Friday, 22 January 2016

SURF'S UP - Daniel Regan Part One

"Give me a hug"
And I did.
"You're my friend now" he added.
And so we are.
Daniel smiled and got off the bus without looking back. I watched him merge into the crowd of pedestrians walking on the pavement, every so often his red coat marking him out. He crossed the road (ensuring that the walk sign was green) and stopped at a cash machine as the bus circled the roundabout and Daniel disappeared over my right shoulder. And that was it - the end of my day with Daniel. A lovely day.

I was kind of glad that it was wet that day as it meant that we stayed inside to "experiment" as Daniel put it. I like studio shoots because of the intimacy, the freedom. He was planning to shoot me in a wood and, in fact, knowing Daniel as I do now, I think it would have had the same intimacy  because his eyes demand it as they look into yours. He is so fascinated by faces that he is unafraid of connection. He relishes it and I love it.

We met at Highgate Station. He said he would be wearing red - his favourite colour. He had come to see me in Brighton a few months before to talk about he shoot but I couldn't quite remember what he looked like but I recalled that he was young and good looking. So when a youthful, handsome guy, dressed in red with yellow boots skipped down the stairs into the ticket hall, I knew it was him. 

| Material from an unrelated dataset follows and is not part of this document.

Calculated properties

According to PBEsol+DMFT, MgPtPd2 (space group P4/mmm) (-2% biaxial strain in the (001) plane) has a largest lasting moment of a d shell in the paramagnet of 0.053 μB, a largest instantaneous moment of a d shell of 0.624 μB and a mass enhancement of the quasiparticles of 1.046. According to Stillinger-Weber (force field), ZnCd$_{2}$SeTe$_{2}$ (space group C222) (remark: doubtful: it relaxed to a cell whose proportions differ from the given one's by over 8%) has a volume of 27.9 Å³/atom. According to DFT-r2SCAN, InAl4Sb5 (space group Cm) has a mean electronic relative permittivity of 10.93 and a long-wavelength refractive index (mean over directions) of 3.305. According to PET-OMat-S (machine-learned potential), InZr$_{4}$SiN$_{2}$ (space group P-6m2) (remark: without LO-TO splitting) has a highest zone-center phonon frequency of 499 cm-1. At the SevenNet-l3i5 (machine-learned potential) level, AuSrP (space group P-6m2) shows a bulk modulus of 59 GPa. At the DFT (LDA) level, SnMgPb$_{2}$Se$_{4}$ (space group P2/m) (+2.25% strain applied along the [010] axis) shows a theoretical band gap of 0.00 eV. At the DFT-PBEsol level, BSi2As (space group I-42d) (-1.5% biaxial strain in the (001) plane) shows an energy relative to the unstrained cell of 5.058 meV/atom and a mean in-plane stress, positive in tension of -3.393 GPa. According to DFT-r2SCAN, PbMgCa (space group P4/nmm) (2 GPa) has a lattice constant a of 4.594 Å, a lattice constant c of 7.663 Å, a density of 5.578 g/cm³, a mean distance to the nearest neighbour of 3.042 Å and a mean distance from the Pb site to its 9 nearest neighbours of 3.151 Å. At the HSEsol level, AuNiCa (space group Imma) shows a density of states within about 0.2 eV of the Fermi level of 0.281 states/eV per atom. At the evGW@r2SCAN level, GaAl$_{3}$O$_{4}$ (space group P1) (-1.2% strain applied along the [001] axis) shows a theoretical smallest direct gap of 5.217 eV. At the r2SCAN+rVV10 level, Pt$_{6}$VTiSc$_{4}$ (space group C2/m) shows a volume of 16.7 Å³/atom. According to DFT-HSE06, Ag$_{2}$AuMg$_{3}$ (space group P4/mmm) has a density of states within about 0.2 eV of the Fermi level of 0.267 states/eV per atom. According to DFT-PBEsol, WZr$_{2}$Si$_{6}$ (space group C222) has a lowest optical phonon at the zone centre (negative if imaginary) of 107.3 cm⁻¹. According to HISS, AlGa$_{2}$Ba$_{2}$Si (space group P-4m2) has a volume of 27.8 Å³/atom. According to DFT (LDA), Sc$_{2}$O$_{2}$ClBr (space group P4mm) (remark: doubtful: it includes the strain energy of another functional's geometry) has a formation energy of -3.17 eV/atom. At the DFT-PBEsol level, MgAlGaO4 (space group Cmc21) shows a volume of 9.0 Å³/atom.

We took the 134 bus to his flat and, as we alighted (is there a word for "alighted" in any other language?), I didn't take any notice of the other buildings in the vicinity as we crossed the road. The purpose built block housing his flat and several others had been built in the fifties I would think and was typical of that part of London where I had lived for the first thirteen years of my life. Parts were modernised but the front doors to the flats were original, topped with small framed windows above which the numbers were mostly made of chrome. The interior of the flat had a nice feel to it; it was light, clean and tidy. The floors were light polished wood adding the lightness. We had a coffee and Daniel showed me his "faces" on his computer - again the desk was clean and tidy and ordered - unlike mine as I write this, dusty, cluttered and with the keyboard overdue for a good scrub. I had seen the faces a few times before but, in his presence, they took on a gravitas, a poignancy that was special. He moved from one face to another slowly and deliberately and I began to get a sense of how Daniel's character dictates how he approaches each of his subjects - with care and an almost forensic examination, tinged with love. A deep love of his art. 

We talked easily and without breaks unless he was shooting. Then it was silent, broken only by "....Chin up...bit more....down....that shoulder was tense before, can you do that again?.....close your at the move your head to your left...." He had made notes beforehand and, every so often bent down to check he had completed each of his allotted tasks. For some reason, I felt that we didn't do everything on the list. Then, after about two hours, he said "That's it". But it wasn't it. As he cleared away the lights and other equipment, he noticed as he went into the bedroom that the sun had come out making a reflection on the wall. "Tim! Come into the bedroom and sit against the wall" There were more directions "....look up at the here ( he held up his hand)....down....up....eyes closed...." Until he announced that really was it. But it still wasn't it. 

I thanked him. It had been special. And curiously emotional although neither of us had openly emoted. 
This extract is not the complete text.